---- Extract provided

Monday, January 12, 2015

Now... What Really Needed Fixing?

My Dad walked into the kitchen this morning complaining that his electric tooth brush wasn't working.
     Yes, he has a very nice electric tooth brush. A very nice expensive electric tooth brush. One day, my wife and I made the mistake of taking him shopping with us to Costco, and when the cashier was ringing up all of our items, she picked up an electric toothbrush to scan.
     "Don't scan that," I told the cashier. "It's not ours."
     My wife immediately gave me the old elbow-to-the-ribs routine.
     "What?" I said, rubbing my side.
     She discreetly nodded in the direction of my father, who was standing next to me. She was trying not to embarrass him, but he wasn't even paying attention. He was busy looking toward the snack bar and trying to decide whether he wanted pizza or a hot dog on his way out.
     Immediately, I understood.
     My father has the habit of tossing items into our cart when he thinks we're not looking. My wife lets him get away with it. Me? I have the habit of taking those items out when I think he's not looking.
     He must have slipped that one by me.
     Let me take this opportunity to give my Dad credit, just so you won't think I'm always counting my nickels and dimes, he still has all of his own teeth. His teeth have to be--what--91-years-old? He's 96 and should have lost his baby teeth when he was four or five, give or take, carry the one. Well, anyway, to get back to my story...
     My wife told him to let me take a look at it.
     I gave my wife a Why-are-you-involving-ME-in-this-for? look, but she didn't even bother to acknowledge me. There's only one person she has sympathy for in this household, and that one person is not me.
     "You're a big boy," she's told me on more than one occasion.
     "So's my Dad," I've told her in return. Speaking of whom...
     My father left. He returned about ten minutes later empty-handed. Mumbling. Something about his toothbrush.

--------

*Your goal*:
Using the blog post about the electric toothbrush, answer the following:
(a) At which store did the cashier pick up the toothbrush to scan?
(b) What two foods was the father deciding between?
(c) About how many minutes after leaving did the father return empty-handed?

---- Dataset records

Relaxed structures: Ag4In

The amount of Li in Ag4In was varied, by putting it in place of one Ag atom in cells of 40, 20 and 5 atoms. In each cell the atoms and the lattice relaxed.

Ag4In (I4/m), relaxed in vdW-DF2 (VASP):
{"group": "I4/m", "cell": {"a": 7.024, "c": 4.334}, "sites": [["Ag", "8h", 0.1006, 0.6936, 0.5], ["In", "2a", 0, 0, 0]]}

Ag4In (I4/m), relaxed in TPSS (VASP):
{"group": "I4/m", "cell": {"a": 6.588, "c": 4.143}, "sites": [["Ag", "8h", 0.1007, 0.697, 0.5], ["In", "2a", 0, 0, 0]]}

Ag4In (I4/m), relaxed in HSE06 (our DFT code):
{"group": "I4/m", "cell": {"a": 6.638, "c": 4.199}, "sites": [["Ag", "8h", 0.1013, 0.6974, 0.5], ["In", "2a", 0, 0, 0]]}

Li substituting for Ag in Ag4In (I4/m), 3.12% Li, relaxed in r2SCAN (our DFT code):
40
Lattice="6.5116 -6.5408 0 -6.5357 -6.565 0 0.0121 6.5529 -8.4524" pbc="T T T"
Ag 0.669 -4.575 -6.373
Ag -0.662 -1.988 -6.351
Ag -4.546 -0.661 -6.363
Ag -1.995 -5.901 -6.333
In -3.268 -3.285 -6.337
In 3.253 -3.266 -6.346
Ag 5.861 -1.976 -6.337
Ag 1.964 -0.651 -6.337
Ag -1.987 0.668 -6.35
Ag 0.663 1.991 -6.335
In -0.012 -6.551 -4.232
Ag -3.933 -5.271 -4.206
Ag 2.59 -5.259 -4.246
Ag -1.291 -3.942 -4.236
Ag 5.233 -3.93 -4.216
Ag -5.245 -2.623 -4.223
Ag 1.278 -2.611 -4.23
Ag -2.609 -1.301 -4.23
Ag 3.914 -1.289 -4.222
In 0 0.002 -4.22
Ag -0.674 -8.541 -2.102
Ag 1.952 -7.204 -2.116
Ag -1.999 -5.885 -2.103
Ag 4.529 -5.889 -2.12
Ag -5.855 -4.588 -2.08
Ag 0.651 -4.562 -2.118
In -3.271 -3.278 -2.107
In 3.255 -3.273 -2.115
Ag -0.663 -1.988 -2.116
Ag 1.978 -0.649 -2.09
Ag -1.3 -10.504 0
Ag 1.287 -9.177 0
Ag -2.623 -7.834 0
Ag 3.912 -7.832 0
In -6.527 -6.566 0
In -0.025 -6.54 0
Li -3.893 -5.297 0
Ag 2.59 -5.257 0
Ag -1.312 -3.941 0
Ag 1.285 -2.61 0

Li substituting for Ag in Ag4In (I4/m), 3.12% Li, relaxed in PBEsol (our DFT code):
40
Lattice="6.4315 -6.4586 0 -6.4561 -6.4832 0 0.0123 6.4709 -8.3714" pbc="T T T"
Ag -1.969 -5.829 -6.271
Ag 0.658 -4.517 -6.309
In -3.229 -3.245 -6.278
In 3.214 -3.223 -6.282
Ag -0.652 -1.963 -6.29
Ag 5.791 -1.951 -6.276
Ag -4.492 -0.652 -6.302
Ag 1.94 -0.641 -6.275
Ag -1.961 0.658 -6.289
Ag 0.652 1.967 -6.274
In -0.012 -6.469 -4.192
Ag -3.883 -5.204 -4.167
Ag 2.56 -5.192 -4.205
Ag -1.276 -3.89 -4.194
Ag 5.168 -3.878 -4.177
Ag -5.181 -2.593 -4.182
Ag 1.263 -2.581 -4.19
Ag -2.579 -1.282 -4.193
Ag 3.865 -1.27 -4.178
In 0.001 0.002 -4.18
Ag -0.664 -8.434 -2.081
Ag 1.928 -7.112 -2.096
Ag -1.974 -5.813 -2.082
Ag 4.474 -5.816 -2.1
Ag -5.785 -4.529 -2.063
Ag 0.64 -4.504 -2.097
In -3.23 -3.235 -2.089
In 3.215 -3.233 -2.094
Ag -0.653 -1.964 -2.096
Ag 1.952 -0.64 -2.069
Ag -1.283 -10.372 0
Ag 1.272 -9.065 0
Ag -2.59 -7.737 0
Ag 3.858 -7.736 0
In -6.452 -6.485 0
In -0.023 -6.459 0
Li -3.844 -5.239 0
Ag 2.561 -5.191 0
Ag -1.298 -3.889 0
Ag 1.269 -2.578 0

Li substituting for Ag in Ag4In (I4/m), 3.12% Li, relaxed in vdW-DF2 (VASP):
40
Lattice="6.9249 -6.9436 0 -6.9477 -6.9664 0 0.0114 6.955 -8.8205" pbc="T T T"
Ag 0.722 -4.846 -6.662
Ag -4.815 -0.668 -6.664
Ag -2.143 -6.268 -6.603
In -3.473 -3.479 -6.615
In 3.456 -3.467 -6.63
Ag -0.688 -2.133 -6.625
Ag 6.237 -2.121 -6.613
Ag 2.107 -0.683 -6.61
Ag -2.149 0.71 -6.645
Ag 0.7 2.128 -6.611
In -0.017 -6.956 -4.415
Ag -4.171 -5.614 -4.387
Ag 2.765 -5.603 -4.433
Ag -1.347 -4.178 -4.422
Ag 5.589 -4.166 -4.398
Ag -5.592 -2.793 -4.413
Ag 1.344 -2.781 -4.408
Ag -2.789 -1.373 -4.413
Ag 4.148 -1.361 -4.408
In -0.005 -0.001 -4.406
Ag -0.7 -9.088 -2.196
Ag 2.095 -7.638 -2.21
Ag 4.794 -6.256 -2.217
Ag -2.161 -6.245 -2.176
Ag -6.214 -4.858 -2.158
Ag 0.688 -4.827 -2.21
In -3.48 -3.479 -2.19
In 3.463 -3.468 -2.205
Ag -0.699 -2.133 -2.207
Ag 2.121 -0.657 -2.157
Ag -1.359 -11.132 0
Ag 1.361 -9.758 0
Ag -2.802 -8.273 0
Ag 4.168 -8.284 0
In -6.944 -6.963 0
In -0.016 -6.948 0
Li -4.14 -5.657 0
Ag 2.769 -5.596 0
Ag -1.386 -4.188 0
Ag 1.34 -2.783 0

Li substituting for Ag in Ag4In (I4/m), 3.12% Li, relaxed in HSE06 (our DFT code):
40
Lattice="6.5829 -6.6196 0 -6.6137 -6.6504 0 0.0154 6.635 -8.4247" pbc="T T T"
Ag 0.685 -4.635 -6.355
Ag -2.02 -5.972 -6.311
In -3.308 -3.328 -6.317
In 3.289 -3.3 -6.318
Ag -0.673 -2.015 -6.332
Ag 5.921 -1.999 -6.315
Ag -4.6 -0.677 -6.343
Ag 1.985 -0.662 -6.316
Ag -2.011 0.683 -6.329
Ag 0.675 2.017 -6.315
In -0.014 -6.631 -4.217
Ag -3.986 -5.338 -4.192
Ag 2.613 -5.323 -4.233
Ag -1.307 -3.996 -4.225
Ag 5.291 -3.981 -4.2
Ag -5.307 -2.654 -4.209
Ag 1.291 -2.639 -4.216
Ag -2.634 -1.315 -4.221
Ag 3.964 -1.299 -4.204
In 0.001 0.004 -4.207
Ag -0.689 -8.65 -2.093
Ag 1.97 -7.297 -2.109
Ag -2.026 -5.952 -2.096
Ag 4.578 -5.956 -2.113
Ag -5.914 -4.65 -2.069
Ag 0.66 -4.618 -2.109
In -3.309 -3.316 -2.107
In 3.29 -3.313 -2.108
Ag -0.677 -2.015 -2.11
Ag 1.998 -0.662 -2.082
Ag -1.317 -10.644 0
Ag 1.301 -9.287 0
Ag -2.649 -7.937 0
Ag 3.954 -7.931 0
In -0.03 -6.622 0
Li -3.944 -5.372 0
Ag 2.613 -5.322 0
Ag -1.332 -3.994 0
Ag 1.299 -2.636 0
In 0 -0.005 0

Li substituting for Ag in Ag4In (I4/m), 6.25% Li, relaxed in r2SCAN (our DFT code):
20
Lattice="-0.0176 -6.5846 4.1713 -6.5584 -0.0176 4.1713 -6.5584 -0.0176 -4.1713" pbc="T T T"
Ag -7.228 -2.016 -2.079
Ag -4.582 -0.664 -2.094
Ag -7.85 -3.991 0
Ag -5.252 -2.654 0
Ag -9.189 -1.322 0
Ag -2.611 -1.298 0
Ag -8.582 -5.937 2.097
Ag -5.886 -4.611 2.066
In -9.85 -3.316 2.082
In -3.292 -3.299 2.089
Ag -7.228 -2.016 2.079
Ag -4.582 -0.664 2.094
In -13.123 -6.615 4.171
In -6.592 -6.588 4.171
Li -10.483 -5.347 4.171
Ag -3.963 -5.299 4.171
Ag -7.883 -3.982 4.171
Ag -5.277 -2.634 4.171
Ag -8.582 -5.937 6.246
Ag -5.886 -4.611 6.276

Li substituting for Ag in Ag4In (I4/m), 6.25% Li, relaxed in PBEsol (our DFT code):
20
Lattice="-0.023 -6.5271 4.1115 -6.4876 -0.023 4.1115 -6.4876 -0.023 -4.1115" pbc="T T T"
Ag -4.532 -0.66 -2.064
Ag -7.15 -2.006 -2.048
Ag -7.767 -3.963 0
Ag -5.198 -2.638 0
Ag -9.089 -1.313 0
Ag -2.588 -1.288 0
Ag -5.829 -4.573 2.04
Ag -7.15 -2.006 2.048
Ag -8.494 -5.893 2.067
In -9.745 -3.294 2.05
In -3.258 -3.271 2.061
Ag -4.532 -0.66 2.064
In -12.99 -6.572 4.112
In -6.524 -6.536 4.112
Li -10.375 -5.319 4.112
Ag -3.923 -5.256 4.112
Ag -7.802 -3.95 4.112
Ag -5.223 -2.616 4.112
Ag -8.494 -5.893 6.156
Ag -5.829 -4.573 6.184

Li substituting for Ag in Ag4In (I4/m), 6.25% Li, relaxed in vdW-DF2 (VASP):
20
Lattice="-0.0186 -6.9599 4.3809 -6.9449 -0.0186 4.3809 -6.9449 -0.0186 -4.3809" pbc="T T T"
Ag -7.643 -2.153 -2.192
Ag -4.837 -0.671 -2.218
In -6.957 -6.965 0
Ag -8.296 -4.202 0
Ag -5.565 -2.817 0
Ag -9.759 -1.395 0
Ag -2.756 -1.33 0
In -6.962 -0.019 0
Ag -9.127 -6.277 2.229
Ag -6.222 -4.864 2.157
In -10.429 -3.501 2.208
In -3.485 -3.483 2.173
Ag -7.643 -2.153 2.192
Ag -4.837 -0.671 2.218
Li -11.097 -5.701 4.381
Ag -4.189 -5.607 4.381
Ag -8.327 -4.223 4.381
Ag -5.606 -2.8 4.381
Ag -9.127 -6.277 6.533
Ag -6.222 -4.864 6.605

Li substituting for Ag in Ag4In (I4/m), 6.25% Li, relaxed in HSE06 (our DFT code):
20
Lattice="-0.0175 -6.6235 4.2042 -6.5997 -0.0175 4.2042 -6.5997 -0.0175 -4.2042" pbc="T T T"
Ag -7.275 -2.026 -2.094
Ag -4.615 -0.672 -2.11
Ag -7.899 -4.017 0
Ag -5.277 -2.674 0
Ag -9.242 -1.326 0
Ag -2.629 -1.312 0
Ag -8.632 -5.968 2.111
Ag -5.919 -4.642 2.081
In -9.912 -3.332 2.09
In -3.312 -3.314 2.115
Ag -7.275 -2.026 2.094
Ag -4.615 -0.672 2.11
In -13.211 -6.657 4.204
In -6.631 -6.625 4.204
Li -10.55 -5.376 4.204
Ag -3.99 -5.328 4.204
Ag -7.941 -4.007 4.204
Ag -5.309 -2.645 4.204
Ag -8.632 -5.968 6.297
Ag -5.919 -4.642 6.327

Li substituting for Ag in Ag4In (I4/m), 25% Li, relaxed in r2SCAN (our DFT code):
5
Lattice="0 0 4.0737 3.1991 -3.2871 2.0369 3.2839 3.3726 -2.0369" pbc="T T T"
Li 2.623 1.309 0
In 3.187 -3.269 2.037
Ag 1.945 -0.625 2.037
Ag 4.485 0.736 2.037
Ag 3.926 -1.268 4.074

Li substituting for Ag in Ag4In (I4/m), 25% Li, relaxed in PBEsol (our DFT code):
5
Lattice="0 0 4.037 3.1592 -3.2502 2.0185 3.2458 3.3375 -2.0185" pbc="T T T"
Li 2.596 1.291 0
In 3.148 -3.23 2.019
Ag 1.919 -0.617 2.019
Ag 4.434 0.73 2.019
Ag 3.872 -1.249 4.037

Li substituting for Ag in Ag4In (I4/m), 25% Li, relaxed in vdW-DF2 (VASP):
5
Lattice="0 0 4.2529 3.4175 -3.4442 2.1264 3.5028 3.5286 -2.1264" pbc="T T T"
Li 2.804 1.313 0
In 3.396 -3.417 2.126
Ag 2.095 -0.623 2.126
Ag 4.734 0.772 2.126
Ag 4.229 -1.32 4.253

Li substituting for Ag in Ag4In (I4/m), 25% Li, relaxed in TPSS (VASP):
5
Lattice="0 0 4.0642 3.2031 -3.2866 2.0321 3.2815 3.3657 -2.0321" pbc="T T T"
Li 2.625 1.303 0
In 3.193 -3.268 2.032
Ag 1.945 -0.627 2.032
Ag 4.49 0.731 2.032
Ag 3.919 -1.267 4.064

Li substituting for Ag in Ag4In (I4/m), 25% Li, relaxed in HSE06 (our DFT code):
5
Lattice="0 0 4.1195 3.2227 -3.2924 2.0598 3.3114 3.3812 -2.0598" pbc="T T T"
Li 2.648 1.312 0
In 3.209 -3.266 2.06
Ag 1.95 -0.631 2.06
Ag 4.522 0.738 2.06
Ag 3.961 -1.268 4.12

--------

*Finished task*:
(a) Costco
(b) Pizza or a hot dog
(c) About ten minutes